Ogalla pledged that the Navy will scale up waterways surveillance, especially in the creeks, and strike criminal elements to end the menace of illegal crude oil refining and illicit bunkering.
While noting that the Navy has recorded huge success in scuttling illegal oil bunkering activities across the maritime environment in the Niger Delta and beyond, he said the security agency would not rest on its laurels.
He however said most of the allegations against the military with respect to oil theft were false and unfounded.
Vice Admiral Ogalla stated: “The issue of involvement of our personnel in oil theft, you know this is the age of social media. And many people who do not even have the full details, they just put something up there.
“But if you go through some of those allegations and you investigate them, you find out that the basis of those allegations are unfounded.
“For instance, somebody will just see a vessel somewhere and he will say oh the military is involved. He doesn’t even know whether there is proper approval from the NNPCL for that vessel to load.”
Continuing, he said: “But he will put it on social media that he saw some military men onboard a vessel and that vessel is involved in oil bunkering without having the correct information.
“But whatever the case maybe anytime we receive such allegation we investigate it properly. So far, our investigations have been showing that most of the allegations are not true.
“But we still respond to them by investigating properly so that if there is element of truth in it, we hold the personnel responsible and we apply the law according to the Armed Forces Act.
“It has a very severe consequence ranging from imprisonment to dismissal. There has been such cases like that in the past and appropriate actions were taken.
“But I bet you over 90 of those allegations are just based on social media hype without proper background.”
On some of the long-term measures going forward, the CNS said, “We are going to improve surveillance capability because we want to be able to strike the criminals even before they go into the act.
“We want to arrest them while they are planning, while they are thinking about it. So, we don’t want to be on the defensive.

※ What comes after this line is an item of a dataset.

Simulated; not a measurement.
{"formula": "RbK3Na2Br6", "space_group": "C2/m", "property": "refractive index and optical absorption", "method": {"name": "r²SCAN+rVV10 by independent particles, moved to HSE06's gap, without excitons, local fields, phonons or spin–orbit coupling", "program": "dft", "known_error": "In our tests on 54 crystals with direct gaps over 1.2 eV, it missed the refractive index measured below the gap by 3% on average, while Abbe numbers were about a quarter too high, and absorption near the edge was often only half the measured."}, "notes": ["The onsets rest on HSE06's gap, which is too narrow in such halides, and leave out excitons, which lower a real edge and so take back part of that error. In our tests on five, that gap lay from 1.5 eV under the measured edge of absorption to 0.3 above it.", "The remaining notes are on the crystal's structure and ground state.", "The gap of a halide in r²SCAN+rVV10 is typically 25 to 35% too narrow, by our tests."], "caution": "Some of these results are doubtful; see the notes after them.", "structure": {"cell": {"a": 19.684, "b": 4.513, "c": 9.103, "beta": 103.32}, "sites": [["Rb", "2a", 0, 0, 0], ["K", "2c", 0, 0, 0.5], ["K", "4i", 0.3367, 0, 0.1693], ["Na", "4i", 0.3287, 0, 0.6586], ["Br", "4i", 0.1715, 0, 0.1053], ["Br", "4i", 0.172, 0, 0.5702], ["Br", "4i", 0.49, 0, 0.7346]], "relaxed_in": "r²SCAN+rVV10", "starting_structure": "a calculated one from the Alexandria database"}, "values": {"refractive_index_at_long_wavelengths": 1.63, "electronic_permittivity": 2.67, "refractive_index_at_589_nm": 1.66, "birefringence_at_long_wavelengths": 0.001, "birefringence_at_589_nm": 0.002, "abbe_number": 37, "onset_of_direct_absorption_at_1_per_μm_eV": 5.47, "onset_above_band_gap_eV": 0.02, "onset_of_direct_absorption_at_10_per_μm_eV": 6.21, "direct_absorption_at_589_nm_per_μm": 0, "efficiency_of_an_ideal_solar_cell_0.5_μm_thick_by_direct_absorption_percent": 0.0}, "ground_state": {"method": "r²SCAN+rVV10", "program": "dft", "energy_above_hull_meV_per_atom": 29, "magnetic_order": "none"}, "notes_on_the_results": {"notes": ["Every transition is moved up by 0.60 eV, which makes the least direct gap 5.45 eV, as in HSE06. That is also its band gap.", "The transition across r²SCAN+rVV10's least direct gap, at Γ, is allowed: its Kane energy 2|p|²/m is 7.89 eV, as a mean over polarisations. That is summed over the 3 transitions within about 0.03 eV of the lowest.", "The polarisations' onsets lie close together: their spread, from where one reaches 1 per μm to where all do, is 0.02 eV.", "Up to 12 eV, the mean ε₂, smoothed by 0.1 eV, has peaks of 4.5 at 8.0 eV and 4.3 at 10.7 eV.", "Spin–orbit coupling, which is left out, narrows the least direct gap by 0.17 eV, and may move the onsets by as much."]}, "run_times": {"this_property": ["HSE06 single point with band energies (12 atoms, 15 k-points, bands at 5 k-points): 16 s on 16 vCPUs (Intel Xeon).", "r²SCAN+rVV10 single point with independent-particle optics (12 atoms, 36 k-points, 116 bands, k·p interpolation between the k-points): 72 s on 4 vCPUs (Intel Xeon).", "r²SCAN+rVV10 single point with independent-particle optics (12 atoms, 36 k-points, 1 k-point for the optics, 37 empty bands): 48 s on 4 vCPUs (Intel Xeon).", "Together these used 12 vCPU-minutes."]}}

We want to take the war to the criminals and get them even before they start the act.”
Ogalla emphasized that these efforts can be achieved through ‘proper human intelligence and the application of ‘technology’.
“And that is why we are trying to extend the coverage of our maritime domain awareness capability, the falcon eye to the back waters which is the creeks and the riverine areas which are where most of these activities takes place.
“We are going to do that and with that we believe we will achieve the desired objective, “Ogalla added.